Signed "life experiences", testimonies and stories

Move over midlife crisis, here comes the quarterlife crisis. Studies have identified that 20somethings are experiencing "quarterlife crisis" in which they question their jobs, their goals, and their life. I wonder what we can attribute this new development to? Is it the pressure and competition? Are we becoming weaker and succumbing to our trepidations? I am just shy of 25 and I sinceley hope that I don't experience one of these. -N.R.

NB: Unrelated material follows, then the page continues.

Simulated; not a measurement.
{"formula": "Rh2AuSn2", "space_group": "P4/mbm", "property": "optical response and colour of a metal", "method": {"name": "r²SCAN", "program": "dft", "known_error": "In our tests on 21 metals, its reflectance near 633 nm missed the measured one by 4 percentage points in the median, but by 19 to 28 in copper, TiN and AuAl₂, and in an earlier test by 38 in VN."}, "notes": ["The spectrum is that of independent particles, without local fields or spin–orbit coupling. The free electrons' damping isn't calculated, but taken as 0.1 eV. The transitions between bands are smeared by 0.1 eV, and their lifetimes, which would smooth peaks and dips, are left out.", "A reflectance is a flat surface's at normal incidence, and the colour is that of its mirror reflection in daylight. They and ε are means over polarisations. The film is free-standing and has that mean ε, and the sunlight is AM1.5G. The sphere is far smaller than the wavelength, and a value for a range is a mean over photon energy. The dip is the lowest clear local minimum from 390 to 750 nm, and its place is only rough.", "r²SCAN puts the filled d bands of Au too high, so any transitions from them begin too low, in a true metal by some tenths of an eV.", "The lowest plasmon is taken as the first energy at which ε₁ rises through zero with an ε₂ under 2, or under 5 if that zero is sharp. The strongest peak of energy loss can lie far higher. Over 8 eV ε₁ often grazes zero, so the plasmon can be many eV wide, and another zero could have counted. Its energy hasn't been tested against measurement."], "structure": {"cell": {"a": 7.469, "c": 3.153}, "sites": [["Rh", "4g", 0.1414, 0.6414, 0], ["Au", "2a", 0, 0, 0], ["Sn", "4h", 0.3426, 0.8426, 0.5]], "relaxed_in": "r²SCAN", "starting_structure": "a calculated one from the Alexandria database"}, "values": {"unscreened_plasma_energy_of_free_electrons_eV": 4.37, "polarisation_of_plasmon_and_onset": "none, as they are those of the mean ε", "lowest_plasmon_eV": 12.15, "interband_onset_eV": null, "reflectance_percent": {"450 nm": 44, "550 nm": 48, "633 nm": 44, "650 nm": 44}, "permittivity_at_633_nm": {"ε1": 7.3, "ε2": 16}, "dip_in_reflectance": {"wavelength_nm": 670, "reflectance_percent": 43}, "interband_ε2": {"0.5 eV": 27, "0.75 eV": 34, "1 eV": 18, "1.25 eV": 14, "1.5 eV": 15, "2 eV": 16, "3 eV": 13, "5 eV": 11}, "colour_CIELAB": {"L*": 74, "a*": -4, "b*": 3, "C*": 5}, "sunlight_absorbed_by_an_opaque_piece_percent": 49, "daylight_through_a_10_nm_film_percent": 26, "width_of_hyperbolic_range_eV": 0.0, "absorption_of_a_small_sphere_in_water_um2_per_um3": {"400 to 700 nm": 13, "700 to 1350 nm": 7.6}, "mean_interband_ε2_from_800_to_2500_nm": 21}, "ground_state": {"method": "r²SCAN", "program": "dft", "energy_above_hull_meV_per_atom": 61, "magnetic_order": "none"}, "notes_on_the_results": {"notes": ["The mean ε₁ first rises through zero at 1.27 eV, but with an ε₂ of 15 that is too damped to count as a plasmon. The lowest zero that is sharp, or has little loss, is the plasmon at 12.15 eV.", "The mean ε₂ of the transitions between bands is already over 1 at 0.3 eV, the lowest energy that is looked at, so no onset is given. A clear window, in which it stays under 1 just above the plasmon, is looked for only where the plasmon lies under 5 eV.", "At 633 nm, by axis, ε is 7.0 + 19i across c and 8.0 + 9.6i along c. Depending on the polarisation, it reflects 48% across c and 36% along c, a contrast of 13 points by the unrounded values.", "The absorption of a small sphere of it in water has no strong, clear peak between 0.5 and 5 eV, but rises to 43 μm² per μm³ by 5 eV. The sphere's plasmon needs ε₁ near −3.5 and a small ε₂.", "From 4.96 eV to 5.44 eV, ε₁ is negative for one polarisation and positive for another, and that is the widest of several such stretches. But to count as hyperbolic it has to be larger in size than ε₂ in both, and no such range is 0.05 eV wide. Within that stretch it comes nearest at 5.04 eV, where ε is 0.44 + 11i across c and −0.48 + 12i along c."]}, "run_times": {"this_property": ["r²SCAN single point with independent-particle optics (10 atoms, 350 k-points, 175-point k-mesh for the optics, 155 bands, k·p interpolation between the k-points): 1.8 min on 4 vCPUs (AMD EPYC)."]}}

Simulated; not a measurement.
{"material": "amorphous La₄₈Hf₄₄Zr₈ oxide", "nominal_atomic_percent": {"Hf": 15.94, "La": 17.39, "O": 63.77, "Zr": 2.9}, "how_its_cells_were_made": "The learned potential PET-MAD-S 1.6 cooled 6 melts of about 101 atoms (starting temperature 4400 to 4500 K) at 97 to 99 K/ps, with its pressure corrected to DFT's, to 45% of their starting temperature, and then to 300 K in a few ps. VASP, in r²SCAN+rVV10 without spin, then relaxed each glass's atoms and volume at 0 K. Springs kept the hot anions from pairing. So fast a quench leaves more disorder than a real glass has, and the composition may really crystallise or unmix.", "cell": "Number 3 of 6. One cell's values scatter about the glass's.", "atoms_in_the_cell": {"Hf": 16, "La": 16, "O": 62, "Zr": 3}, "structure": {"method": "A learned potential's quench, last relaxed in r²SCAN+rVV10 by our DFT code.", "cubic_cell_side_angstrom": 11.178, "positions_angstrom": {"Hf": [[8.41, 0.2, 1.02], [2.42, 6.42, 4.39], [11.16, 3.57, 4.24], [6.68, 3.49, 1.63], [1.23, 4.81, 9.65], [0.52, 6.31, 1.84], [6.7, 2.91, 7.44], [5.3, 1.73, 4.04], [3.8, 6.47, 7.55], [0.49, 7.05, 7.24], [5.47, 5.26, 4.55], [0.57, 1.0, 2.34], [4.54, 0.34, 1.02], [2.01, 9.49, 1.45], [4.28, 3.39, 9.65], [0.76, 0.19, 6.58]], "La": [[10.2, 8.87, 4.09], [6.95, 5.51, 9.76], [6.46, 9.03, 3.69], [2.99, 3.33, 1.8], [2.85, 3.16, 6.11], [8.85, 10.56, 7.92], [2.51, 8.94, 9.39], [8.53, 1.2, 4.79], [6.45, 8.95, 10.5], [10.02, 3.35, 0.72], [1.29, 1.19, 9.99], [4.18, 6.62, 1.13], [10.16, 3.04, 7.7], [10.27, 8.38, 10.74], [4.65, 0.12, 7.27], [8.4, 5.87, 6.1]], "O": [[7.64, 9.56, 5.82], [6.68, 5.17, 2.9], [7.53, 7.38, 8.06], [1.56, 2.44, 3.54], [5.27, 4.36, 0.42], [8.16, 4.36, 7.97], [10.02, 7.5, 1.73], [8.73, 10.14, 10.56], [6.48, 10.15, 8.32], [5.08, 11.06, 3.13], [2.33, 3.34, 8.6], [1.14, 2.32, 0.92], [1.3, 4.85, 5.11], [6.53, 4.21, 5.91], [2.2, 7.38, 6.24], [3.81, 9.74, 0.18], [4.65, 2.39, 7.72], [0.86, 7.39, 3.57], [9.57, 3.72, 5.44], [7.1, 2.43, 3.41], [2.19, 6.52, 8.76], [8.19, 7.32, 10.97], [10.22, 1.94, 3.29], [6.38, 7.81, 1.69], [11.13, 5.3, 7.99], [3.26, 8.84, 2.9], [8.38, 10.59, 2.89], [3.79, 5.38, 5.87], [10.14, 10.78, 5.87], [4.45, 8.31, 7.91], [4.79, 5.09, 8.53], [2.27, 5.47, 2.46], [8.28, 7.42, 3.72], [8.08, 4.8, 0.77], [5.05, 2.14, 1.9], [6.18, 6.94, 5.62], [3.79, 1.61, 10.72], [0.38, 10.12, 2.44], [3.63, 1.03, 5.21], [2.84, 4.55, 10.84], [6.39, 10.92, 0.64], [1.13, 10.13, 10.84], [4.36, 3.54, 4.08], [6.27, 1.36, 5.78], [1.53, 10.24, 5.12], [0.17, 8.49, 8.57], [10.22, 7.38, 6.0], [5.15, 7.11, 10.38], [4.29, 6.58, 3.59], [7.94, 2.13, 0.8], [1.72, 7.64, 0.64], [10.85, 0.65, 8.29], [10.31, 0.84, 0.82], [0.65, 2.11, 6.08], [2.65, 0.26, 2.1], [10.67, 4.71, 2.65], [6.31, 3.13, 9.44], [4.75, 9.59, 5.48], [0.06, 5.56, 11.15], [8.27, 1.59, 7.4], [11.1, 3.2, 9.83], [2.32, 10.98, 7.99]], "Zr": [[8.04, 6.65, 1.83], [3.33, 10.31, 4.26], [6.35, 8.5, 6.94]]}}, "density": {"method": "The volume that VASP's r²SCAN+rVV10 gave after the learned potential's quench.", "known_error": "It was 4% from the measured density (root mean square) in 45 oxide glasses and dense films.", "g_per_cm3": 7.54}, "thermal_conductivity": {"method": "Calculated by the harmonic theory of Allen and Feldman, in r²SCAN+rVV10 without spin, by our plane-wave PAW DFT code. That relaxed the cell's atoms again at its volume, to 0.003 eV/Å, and found its force constants by perturbation theory, at 500 eV and Γ. They were interpolated to 4×4×4 wavevectors, with the long-ranged forces of the Born charges. A mode's diffusivity sums its couplings to the others by the heat flux, and we gave that sum's delta function a Gaussian's standard deviation of 1 meV, which is four spacings of the lower half of the modes. The modes have Bose–Einstein statistics, and the structure is frozen at every temperature. Anharmonicity, the long free paths of sound waves, any electrons' heat and a film's interfaces are left out.", "known_error": "It usually reads low, and it failed its check on films. For about 55 bulk oxide glasses at room temperature, it gave a median 0.8 of the measured value, and 0.65 to 1.1 for eight in ten. About a quarter of those were measured as diffusivities, which we multiplied by our own heat capacities. For 19 oxide and nitride films the median was 0.8 too, but that range was 0.5 to 1.6, and it predicted the changes between one laboratory's films no better than assuming none. In–Zn and In–Ga–Zn oxides read 0.45 to 0.75, and no oxide of Hf or Zr could be checked. Other temperatures are nearly unchecked, and the cold values can be much lower still, as Si₃N₄'s was at 100 K.", "at_300_k_w_per_m_k": 0.746, "along_x_y_and_z_at_300_k_w_per_m_k": [0.76, 0.751, 0.728], "by_temperature_w_per_m_k": {"100 K": 0.403, "150 K": 0.54, "200 K": 0.636, "250 K": 0.702, "300 K": 0.746, "400 K": 0.8, "500 K": 0.828, "600 K": 0.845}}, "dielectric_response": {"method": "Perturbation theory in r²SCAN+rVV10 by our DFT code, on a shifted 2×2×2 mesh, with the ions' part from the harmonic modes at Γ. One soft mode can dominate that part in a cell.", "known_error": "These weren't themselves checked against measurements. In 356 oxide cells both constants were a median 2% above those of a method in VASP, whose static constant erred by about 25% against measured oxides. That one was 1.6 to 1.8 times too high for five of nine films with much La or Zr, and only 0.4 to 0.6 of the four highest measured constants, those of Nb₂O₅, SrTa₂O₆, LaLuO₃ and a bismuth borate.", "electronic_dielectric_constant": 4.26, "static_dielectric_constant": 21.8, "mean_born_charges_e": {"Hf": 4.78, "La": 4.2, "O": -2.55, "Zr": 4.76}}, "run_times": ["r²SCAN+rVV10 relaxation, perturbation theory with a field and Allen–Feldman sums in our DFT code (97 atoms): 702 s on 16 vCPUs (AMD EPYC)."]}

The above comment makes me worried; I feel this way and am in my mid twenties. Is this truly a quarter-life crisis, or is this a bad omen for the short future I have? I think that it is these pessimistic ideas that all people have at some point in their lives, usually the middle, people like me are just early bloomers, even for pessimism. -JmJ

Midlife crisis what an understatement. It should have been called "Midlife Catastrophe". I have spent many an evening with my beloved friends and family talking about how it is that we could feel so desparate at the point in our life where we should be at our peak. This whole phenomenon is still a mystery to me. I wish there was some way to avoid it. I wonder if society feeds the monster called "midlife crisis" with all its glamour and woesome ways? So maybe we should all just avoid watching shows like "Desparate Housewives". I also wonder if women during other centuries expereiences some of the same midlife struggles? C. Yeoman

Some times we do not even realize that we go through a midlife crisis. We just feel unhappy with what goes in our life, so we look for something that would change that and assume that would make us happy automatically (new job, partner, religion, or location). I did not even know about this term and I had this experience and, fortunately, I stopped when it was not too late. An unpleasant event may bring us back to our old lives, and that does not have to be a very bad event, but just enough to bring us nice memories from before the crisis and appreciate more what we had before. I understand that some times there is no way of going back and that may mess up the whole future of somebody, and that is the reason for a very close look to this issue before being drawn in. A. R.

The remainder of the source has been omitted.